A trio of cousins relive a magical movie summer


"I saw Jaws again the other night."

To the others, this was a plain and abrupt confession. But for my cousins and I, it was a ticket to another world.

Instantly, I was transported from a Christmas dinner table in the middle of winter to a downtown sidewalk in the blazing heat, from a trio of parents playing middle-aged catch-up to a gaggle of giddy cousins unable to civilize their 13 year-old countenances.

My cousins and I, now in our early forties, exchanged a secret look, momentarily separating us from the turkey and the meat pie and the everyman philosophizing about the state of the world that is part and parcel of any family gathering.

Trapped within the triangle our eyes traced was the shark, that great, hulking gray-white brute that monopolized that faraway summer, the one we spent on the burning concrete outside the Nelson Theatre, back when movies for the under 14 set cost a dollar, a sum even we found easy to come up with - so easy, in fact, that attending screenings of Jaws became our defining ritual that season; grander, parent-engineered events, like vacations to faraway lands, in-town trips of cultural interest, even the much-anticipated excursion to the fair, became giant distractions, sneaky schemes to unfairly wrenched us from the playground we never wanted to leave, the dark, anticipatory confines of the Nelson, as it pulsed to John Williams' minimalist theme.

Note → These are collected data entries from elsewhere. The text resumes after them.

Surrogate-model predictions

At the ML-predicted hybrid DFT (HSE06) level, a complex of an interstitial H atom and an interstitial vanadium atom in beta-gallia (remark: shallow levels aren't counted) shows a transition level above valence band (+4/+3) of 1.64 eV.
At the ML-predicted HSE06 level, Ag at a site normally held by Cd as a nearest neighbour of a single Ag atom replacing Cd in zinc-blende CdTe [F-43m] (remark: shallow levels aren't counted) shows a thermodynamic charge transition level (-1/-2) from the valence band of 0.54 eV.
According to ML-estimated HSE06, Sc at a site normally held by Zr paired with Zn substituting for Zr at nearest-neighbour distance in monoclinic ZrO2 (remark: shallow levels aren't counted) has a ε(-1/-3) above the valence band maximum of 1.59 eV.
According to ML-estimated HSE06, the Cu_i-N_i pair in α-Al2O3 (remark: shallow levels aren't counted) has a E(+3/+2) − E_VBM of 1.68 eV.
At the ML-predicted HSE06 level, a complex of Nb substituting for Zn and a Zn vacancy in zinc-blende ZnSe [F-43m] (remark: shallow levels aren't counted) shows a +1/-1 level relative to the VBM of 0.34 eV.
According to ML-HSE06, the Sb_Si substitutional defect in the first coordination shell of substitutional Al on the Si site in sinoite (Si2N2O) (remark: shallow levels aren't counted) has an energy of the 0/-2 transition above the valence band top of 4.61 eV.
At the ML-estimated HSE06 level, substitutional Mo on the B site next to an extra Be atom between lattice sites in cubic BN (remark: shallow levels aren't counted) shows a ε(+4/+3) above the valence band maximum of 0.74 eV.
According to surrogate HSE06, a single S atom replacing O next to one N atom in an interstitial position in rutile GeO2 [P42/mnm] (remark: shallow levels aren't counted) has a (+3/+1) level measured from the valence band maximum of 1.23 eV.
At the estimated HSE06 level, the C_O-O_i complex in bixbyite Y2O3 (remark: shallow levels aren't counted) shows a thermodynamic charge transition level (0/-1) from the valence band of 4.07 eV.
According to surrogate HSE06, an interstitial Ni atom as a nearest neighbour of Ge at a site normally held by Mo in 2H-MoS2 [P63/mmc] (remark: shallow levels aren't counted) has an energy of the 0/-1 transition above the valence band top of 0.59 eV.
According to ML-HSE06, calcium substituting for aluminum paired with a nitrogen atom at an interstitial site in wurtzite AlN (remark: shallow levels aren't counted) has a transition level above valence band (+1/0) of 1.22 eV.
At the ML-predicted HSE06 level, one F atom in an interstitial position paired with the C_In substitutional defect at nearest-neighbour distance in bixbyite In2O3 (remark: shallow levels aren't counted) shows a ε(+1/0) above the valence band maximum of 1.14 eV.
At the estimated HSE06 level, a complex of C at a Si site and interstitial Mn in diamond cubic Si (remark: shallow levels aren't counted) shows a ε(+2/+1) above the valence band maximum of 0.25 eV.
At the surrogate HSE06 level, the Y_Si-Cu_i pair in zircon, ZrSiO4 (remark: shallow levels aren't counted) shows a +2/+1 ionization level above the VBM of 0.7 eV.
According to ML-estimated HSE06, a pair made of Hf-site Mg and the vanadium interstitial in monoclinic HfO2 [#14] (remark: shallow levels aren't counted) has a (−/2−) double acceptor level above the valence band of 4.69 eV.
According to ML-predicted HSE06, As on Si's site next to interstitial Cr in β-Si3N4 (remark: shallow levels aren't counted) has an energy of the +3/+2 transition above the valence band top of 0.53 eV.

How many times did we see it that summer of 1975?

Once a day I seem to remember, but it was probably more like once a week, maybe once every two weeks. If that number strikes me as low, it's because all of the time in between was spent animatedly recounting our favorites moments to each another, or clipping images of the film from newspapers and magazines, or talking it up to our parents (each of whom thought we were nuts, of course), or, like many a group of kids that summer, acting it out in public pools; you couldn't find a facility in North America that season without at least one child cast as a shark, and all of his or her companions as prospective snacks.

A voice (an uncle? Aunt?) hemmed or coughed or started up about something in the news, and the link between my cousins and myself was broken. The summer sun set and it was Christmastime.

As insights of various kinds made their way around the room like cranberry sauce, I began to examine the cousin who had uttered the line, prompting the secret visual handshake of the Jaws brotherhood. She was as beautiful as ever, though decidedly worn; she had just gone through a complicated break-up, and was suffering the burdens of single motherhood. The other member of the brethren, her sister, was now contributing something about recent business problems, while I, internally, was toying with laying my recent career crisis on the table like a steaming bowl of mashed potatoes.

Each of us, it occurred to me, was still living in that fateful summer.

We had each faced the shark, and were just now emerging, as if by the Nelson's side doors, from the darkness into the light.